I'm doing CNN and trying split my data into training and testing datasets. After splitting, I want to use sklearn.preprocessing.StandardScaler
to scale my testing data with the parameters of training data.
So before scaling, I need to split the data. I'm gonna use sklearn.model_selection.train_test_split
, but to use that method I have to convert my data into a pandas.DataFrame
. Since my data are for CNN, their lengths don't meet the requirements of a DataFrame
print(x.shape, delta.shape, z.shape, y.shape, non_spatial_data.shape, p.shape, g.shape)

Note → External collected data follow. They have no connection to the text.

Surrogate-model predictions

Crystal, Space group, System, Method, Remark, Result
2H-WS2, P63/mmc, As on W's site next to interstitial Cr, ML-predicted HSE, shallow levels aren't counted, E(0/+) - E_VBM 1.2 eV
CdTe, F-43m, "N migration by the interstitial mechanism, zinc-blende, charge -2", ML-predicted r²SCAN, -, migration barrier 1.06 eV
hexagonal La2O3, "P-3m1, No. 164", "diffusion of interstitial Be, q=0", ML-HSE, -, migration barrier 1.06 eV
tetragonal ZrO2, "P4_2/nmc, No. 137", "Zr-vacancy-assisted migration of Zr-site Al, q=-5", ML-r²SCAN, -, migration barrier 2.57 eV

These calculated values have been blurred a little, so none is exact

According to approximate HSE06, vanadium incorporated on the Si sublattice next to As incorporated on the Si sublattice in 4H-carborundum has an E_bind (positive if bound) for (As_Si-vanadium_Si) (q = +2) from As_Si (q = +1) + vanadium_Si (q = +1) of -0.32 eV.

At the approximate HSE06 level, migration of the Be interstitial in α-quartz silicon(IV) oxide (P3₂21, No. 154) (+2 charge state) shows a migration energy barrier along the [0 0 1] direction of 0.83 eV.

According to approximate HSE06, a vacancy on the La sublattice next to F incorporated on the O sublattice in rhombohedral lanthanum aluminum oxide (R3̄c, No. 167) has a trap level E_t − E_v (0/-) of 0.53 eV.

According to approximate HSE06, H at an interstitial site next to a vacancy on the O sublattice in disilicon dinitride oxide (Cmc2₁, No. 36) (remark: v_O–H_i(+3) is lower with its parts further apart; the atom fills the vacancy) has a trap level E_t − E_v (3+/+) of -0.46 eV.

Estimated by a model fitted to DFT

| crystal | system | functional | remark | result |
|---|---|---|---|---|
| zinc-blende BAs | first-neighbour pair formed by the F_i defect and Ti occupying one B site | ML-HSE06 | shallow levels aren't counted | 0/-1 level, VBM-referenced 1.59 eV |
| monoclinic ZrO2 | complex of the F_i defect and Mo occupying one Zr site at nearest-neighbour separation | surrogate HSE06 | shallow levels aren't counted | transition level for +1/0 relative to the VBM 2.91 eV |
| cubic GaP | empty Ga lattice site immediately neighbouring a single In atom replacing Ga | ML-predicted HSE06 | - | binding energy (positive if they attract) (In_Ga(0) + v_Ga(-2) → In_Ga–v_Ga(-2)) 0.16 eV |
| alpha-quartz SiO2 | F occupying one O site next to the S_O substitutional defect | surrogate HSE06 | - | binding energy (positive if they attract) (Fermi level at mid-gap) 0.59 eV |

Rough figures, taken from calculations and perturbed at random

compound, case, functional, E_mig for 3D diffusion [eV]
zinc blende SZn, "interstitial sodium diffusion, 1+ charge state", approximate DFT-r2SCAN, 0.64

Machine-learning estimates, not calculations

compound & space group & case & theory & result \\
\hline
monoclinic HfO2 & - & B_Hf substitutional defect and substitutional P on the O site side by side & ML-HSE06 & binding energy of the +4 complex 4.78 eV \\
wurtzite GaN & - & complex of substitutional hafnium on the gallium sublattice and niobium replacing a gallium atom & ML-predicted HSE06 & binding energy (positive if they attract) (Hf_Ga(+1) + Nb_Ga(0) → Hf_Ga–Nb_Ga(+1)) 0.33 eV \\
monoclinic ZrO2 & - & nearest-neighbor pair of Sr on the Zr site and substitutional Be on the Zr sublattice & ML-HSE06 & neutral binding energy 1.87 eV \\
ZB GaAs & - & Ni replacing a Ga atom beside a Cl_As substitution & estimated HSE06 & binding energy (positive if they attract) (Cl_As(0) + Ni_Ga(-1) → Cl_As–Ni_Ga(-1)) 0.57 eV \\
alpha-Al2O3 & - & Sb at an Al site paired with Zr in place of one Al atom & ML-HSE06 & binding energy (positive if they attract) (Sb_Al(-1) + Zr_Al(0) → Sb_Al–Zr_Al(-1)) 1.77 eV \\
α-quartz SiO2 & P3221 & first-neighbour pair formed by an interstitial Cr atom and C on the O sublattice & ML-predicted HSE06 & binding energy (positive if they attract) (Fermi level at the conduction band's bottom) 0.79 eV \\
quartz-type GeO2 & - & first-neighbour pair formed by C on the O sublattice and an interstitial Cr atom & ML-estimated HSE06 & defect-pair binding energy for C_O(0) + Cr_i(0) → C_O–Cr_i(0) 3.14 eV \\
hafnon, HfSiO4 & - & Ge on Si's site next to interstitial H & surrogate HSE06 & binding energy (positive if they attract) (between neutral defects) 0.69 eV \\
diamond-cubic Ge & Fd-3m & zinc in place of one germanium atom next to an extra, interstitial lithium atom & ML-HSE06 & binding energy evaluated at mid-gap 0.71 eV \\
3C-SiC & F-43m & N at a site normally held by Si immediately neighbouring substitutional Al on the Si site & estimated HSE06 & binding energy (positive if they attract) (between neutral defects) 2.45 eV \\
wurtzite AlN & P63mc & S atom occupying a N site beside K on the Al site & estimated HSE06 & pair binding energy for a Fermi level at mid-gap 1.35 eV \\
rock-salt MgO & - & nearest-neighbour configuration of B occupying one Mg site and Fe occupying one Mg site & ML-HSE06 & binding energy (attraction positive) for B_Mg(0) + Fe_Mg(0) → B_Mg–Fe_Mg(0) 1.05 eV \\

Estimates for ideal, clean interfaces

P63mc ZnS(10-10) on P-3m1 CaMg2As2(0001) by ML-predicted r2SCAN+rVV10 => work of separation 0.74 J/m²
These calculated values have been blurred a little, so none is exact

Task: estimate the approximate HSE06 result for one N atom in an interstitial position paired with an extra N atom between lattice sites at nearest-neighbour distance in monoclinic HfO2 (space group P21/c).
Answer: transition level for +4/+2 relative to the VBM 1.08 eV

Q: What does approximate HSE06 give for a complex of gold in place of one silicon atom and a sodium atom at an interstitial site in diamond cubic Si (space group Fd-3m) (remark: at or just beyond a band edge in HSE06)?
A: The (+2/+1) level measured from the valence band maximum is 0.42 eV.

Task: estimate the approximate HSE06 result for C on Al's site next to Ge on Al's site in α-Al2O3.
Answer: +1/0 level relative to the VBM 4.99 eV

Task: estimate the approximate HSE06 result for the first-neighbour pair formed by the Ca_Ga substitutional defect and one F atom in an interstitial position in wurtzite GaN (remark: Ca_Ga–F_i(0) can rearrange into a lower defect; Ca_Ga–F_i can rearrange into a lower defect).
Answer: 0/-1 ionization level above the VBM 1 eV

Q: What does approximate HSE06 give for interstitial N in 4H-SiC (space group P63mc) (remark: N_i can rearrange into a lower defect)?
A: The +2/+1 charge-state transition energy above the VBM is 0.26 eV.

Task: estimate the approximate HSE06 result for nitrogen replacing an oxygen atom beside substitutional carbon on the oxygen sublattice in Hf0.5Zr0.5O2 in hafnia's polar orthorhombic form, with Hf and Zr in alternate (001) planes (remark: a level of C_O–N_O may be missing).
Answer: ε(0/-1) above the valence band maximum 4.03 eV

Estimated by a model fitted to DFT

monoclinic hafnium dioxide (P2_1/c, no. 14), In(Hf)–Mo(Hf) center by ML-HSE06 => binding energy (positive if they attract) (In_Hf(0) + Mo_Hf(+2) → In_Hf–Mo_Hf(+2)) 0.16 eV
4H-carborundum, F(Si)–Se(Si) center by surrogate HSE06 => binding energy (positive if they attract) (F_Si(-1) + Se_Si(0) → F_Si–Se_Si(-1)) 2.02 eV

These calculated values have been blurred a little, so none is exact.

Going by approximate HSE06, the binding energy of the complex (Fermi energy at mid-gap, energy cost of separating the pair) for a Li–Sn defect pair (Li_Ga–Sn_Ga) in β-gallium oxide should be about 1.1 eV.
Using approximate HSE06, we find that the metastable (0/1-) CTL below the CBM for a La–vacancy defect pair (La_Hf–V_O) in HfSiO4 (hafnium silicate) (I4_1/amd) is about 3.5 eV.
The E(solute at interface) − E(solute in bulk AlAs) for AlAs on GaAs(001) with H incorporated interstitially at the interface (2D concentration of 1.56×10¹⁴ atoms per cm²) (remark: a nearly equal site gives another shift), according to approximate r2SCAN, is about 0.12 eV.
For B for Si in plane 1 (site 3, with 1 Ti and 4 Si as neighbours) at a contact of amorphous Ti0.33Si0.67 on Si, sample 3, the approximate r2SCAN (VASP, relaxed) energy change on segregation from the bulk is -0.4 eV.
For the dopant segregation energy (interface minus Ge bulk) for Ge on (001)-oriented Si0.25Ge0.75 with In occupying Ge or Si lattice sites at the interface (2D concentration of 1.59×10¹⁴ atoms per cm²) (remark: the alloy is an ordered stand-in), the approximate r2SCAN value is 0.01 eV.
System: a P–H defect pair (P_Ge–H_i) in α-quartz germanium dioxide (P3_121) (remark: the host may rearrange around P_Ge–H_i(0)); functional: approximate r2SCAN; (2+/0) CTL above the VBM: 3.4 eV.
With approximate HSE06, the binding energy of the complex (neutral defects, energy cost of separating the pair) for La on Hf's site next to Sr on Hf's site in HfO2 (Pca21) (remark: the host may rearrange around La_Hf–Sr_Hf(0)) is -0.1 eV.
For the (1+/0) CTL above the VBM for a C–Li defect pair (C_O–Li_i) in monoclinic hafnium oxide, the approximate r2SCAN value is about 1.2 eV.
Within the approximate HSE06 approximation, the binding energy of the complex (neutral defects, energy cost of separating the pair) for an In–H defect pair (In_Zn–H_i) in cubic zinc selenide takes the value about 2.3 eV.
For the upper-bound migration barrier for 3D percolation of diffusion of interstitial Cu in wurtzite gallium nitride (P6_3mc, singly positive), approximate r2SCAN yields 1.31 eV.
As for a Mg–Mg defect pair (Mg_C–Mg_C) in diamond (carbon), the binding energy of the complex (neutral defects, energy cost of separating the pair) with approximate HSE06 comes out at about 2.6 eV.
Turning to diffusion of the Sn_Ti-V_Ti complex in hcp titanium (P6_3/mmc), the approximate r2SCAN migration barrier in the (0 0 1) plane amounts to 0.6 eV.
Estimated metastable (0/1-) CTL above the VBM for an As–Ga defect pair (As_Si–Ga_Si) in quartz (silica) (P3_221) (approximate r2SCAN): about 5.2 eV.
The table lists the approximate HSE06 VBM of Si0.5Ge0.5 relative to Si for the interface of Si0.5Ge0.5 grown on (001) silicon (remark: the alloy is an ordered stand-in) as about 0.59 eV.
The approximate r2SCAN+rVV10 with HSE06 band edges functional places the CBM of ZnS relative to Ba2ZnN2 for a ZnS (110) [F-43m]/Ba2ZnN2 (001) [I4/mmm] stack at -0.54 eV.
The approximate HSE06 functional places the binding energy of the complex (Fermi energy at the valence band edge, energy cost of separating the pair) for a Be–O defect pair (Be_Al–O_As) in zinc-blende aluminum arsenide (F-43m) at about 0.8 eV.
System: diffusion of interstitial N in ordered crystalline IGZO (P2/m, triply positive); functional: approximate r2SCAN; upper-bound migration barrier for 3D percolation: about 1.7 eV.

Throughout this document, values are a machine-learned model's estimates of what the named functional would produce, not calculations or measurements. Some random noise has been added.

For the complex binding energy (neutral pair from neutral constituents, energy released on pairing) for vanadium on a lattice site adjacent to a B interstitial defect in cubic diamond (C), the ML-HSE06 value is about 3.1 eV.
For arsenic on the Si sublattice located at the Si (111)/Hf5Ge3 (Mn5Si3 type) boundary (remark: an idealized interface), the ML-r2SCAN interfacial dopant segregation energy is -1.08 eV.
For a film of Ru (0001) on Hf-terminated HfB2 (0001) with hydrogen at an areal density of 5.0 nm^-2 at the interface (remark: this method has passed no lab check, and failed one on pairs that react), ML-r2SCAN+rVV10 gives the relaxed work of separation as 4.4 J/m^2.
With exchange and correlation described by ML-HSE06, the pair binding energy (neutral defects, positive = bound) for a Sn atom occupying a Zn lattice site neighboring a Zn self-interstitial in wurtzite ZnO (P6$_3$mc) is -0.19 eV.
The ML-r2SCAN value of the relaxed work of separation (impurity left on the energetically preferred surface) for an interface holding carbon impurities at 1.4e15 cm⁻² between Ni (111) and Y2O3 (110) (remark: not checked against measurements) is 1.1 J/m^2.
This section concerns an interface between Nb6C5 and Si (111) containing substitutional boron on the Si site (remark: an idealized interface), whose segregation energy (dopant energy at the best interface site minus that inside the semiconductor) in ML-r2SCAN is about -1.0 eV.
Our ML-r2SCAN estimate of the relaxed film-substrate work of separation for Ba (110) bonded to VC (110) with 2.33 ML of zirconium in between (remark: not checked against measurements) is about 1.32 J/m^2.
Entry for Pt (001) deposited over 11.9 atoms of oxygen per square nanometre on BiOCl (001) (remark: not checked against measurements): ML-r2SCAN work of adhesion (energy per area to part the interface into relaxed surfaces, leaving the impurity where the energy is lower) = about 0.16 J/m^2.
Estimated by a model fitted to DFT

Task: estimate the surrogate r²SCAN+rVV10 result for the MgGeP2(100)/CaSnF6(01-12) interface.
Answer: separation work 0.75 J/m2

Q: What does surrogate r²SCAN+rVV10 give for the Ir3Si4(100)/PtGe(001) interface?
A: The separation work is 3.46 J/m2.

Task: estimate the surrogate r²SCAN+rVV10 result for the YB2(10-11)/NbAu2(10-11) interface.
Answer: separation work 2.68 J/m2

Task: estimate the surrogate r²SCAN+rVV10 result for the ThSiO4(100)/CaSO4(001) interface.
Answer: separation work 0.67 J/m2

Task: estimate the surrogate r²SCAN+rVV10 result for the NiSb(10-10)/IrO2(110) interface.
Answer: separation work 1.46 J/m2

Task: estimate the surrogate r²SCAN+rVV10 result for the TiB(210)/SrSe(100) interface (remark: this method failed a lab check: work of separation).
Answer: separation work 1.29 J/m2

Task: estimate the surrogate r²SCAN+rVV10 result for Os(0001) on MnP-structured PdSi(111) (remark: this method has passed no lab check, and failed one on pairs that react).
Answer: ideal work of separation (W_sep) 3.95 J/m2

Task: estimate the surrogate r²SCAN+rVV10 result for the Re(0001)/V2MoO8(010) interface (remark: this method failed a lab check: work of separation).
Answer: separation work 2.53 J/m2

Task: estimate the surrogate r²SCAN+rVV10 result for the ZrGe(110)/MgCu2(110) interface.
Answer: separation work 2.63 J/m2

Q: What does surrogate r²SCAN+rVV10 give for the CrB(010)/LaSb(100) interface?
A: The separation work is 2.32 J/m2.

Q: What does surrogate r²SCAN+rVV10 give for the Ir(111)/SrZn2P2(0001) interface (remark: this method failed a lab check: work of separation)?
A: The separation work is 2.47 J/m2.

Task: estimate the surrogate r²SCAN+rVV10 result for the Tl2PtCl6(111)/LaOF(101) interface.
Answer: separation work 0.54 J/m2

Q: What does surrogate r²SCAN+rVV10 give for the MgTe2(100)/CdAs2O6(10-12) interface?
A: The separation work is 1.01 J/m2.

Q: What does surrogate r²SCAN+rVV10 give for the YB12(110)/BiI3(01-12) interface (remark: this method failed a lab check: work of separation)?
A: The separation work is 1.2 J/m2.

Task: estimate the surrogate r²SCAN+rVV10 result for the NiAl(110)/V3S(110) interface.
Answer: separation work 2.83 J/m2

Q: What does surrogate r²SCAN+rVV10 give for I4/mcm Cr5B3(001) on Fm-3m MnSe(100) (remark: this method failed a lab check: work of separation)?
A: The separation work is 2.77 J/m2.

# (15000, 175) (15000, 175) (15000, 175) (15000, 1225) (15000, 264) (15000, 175) (15000, 175)
The above are the sizes of my data after being flattened. 15000 is the sample size. You can see the lengths of different data are different, which makes me unable to convert them into DataFrame. So how can I do the splitting only using numpy? Or is there any other method to do the whole splitting and scaling process?
PS: The data I am using for CNN are not really images. They are some data with spatial properties.
CodePudding user response:
Here's working example:
import pandas as pd
import numpy as np
a = np.array([1, 2, 3, 4, 5, 6, 7, 8, 9, 10])
b = np.array([1, 2, 3, 4, 5, 6, 7, 8, 9, 10])
c = np.array([1, 2, 3, 4, 5, 6, 7, 8, 9, 10])
n = 0.2
spl = None
for arr in [a, b, c]:
if spl is None:
rand_ind = np.random.choice(range(len(arr)), len(arr))
spl, remaining = np.split(rand_ind, [int(n * len(rand_ind))])
print([arr[i] for i in spl])
CodePudding user response:
From Mr. svfat's answer, I find that I am overthinking. And my question has made Mr. svfat overthink, too. In summary, to split data, we just need to randomly pick a fixed ratio of the indices and apply them to slice each data.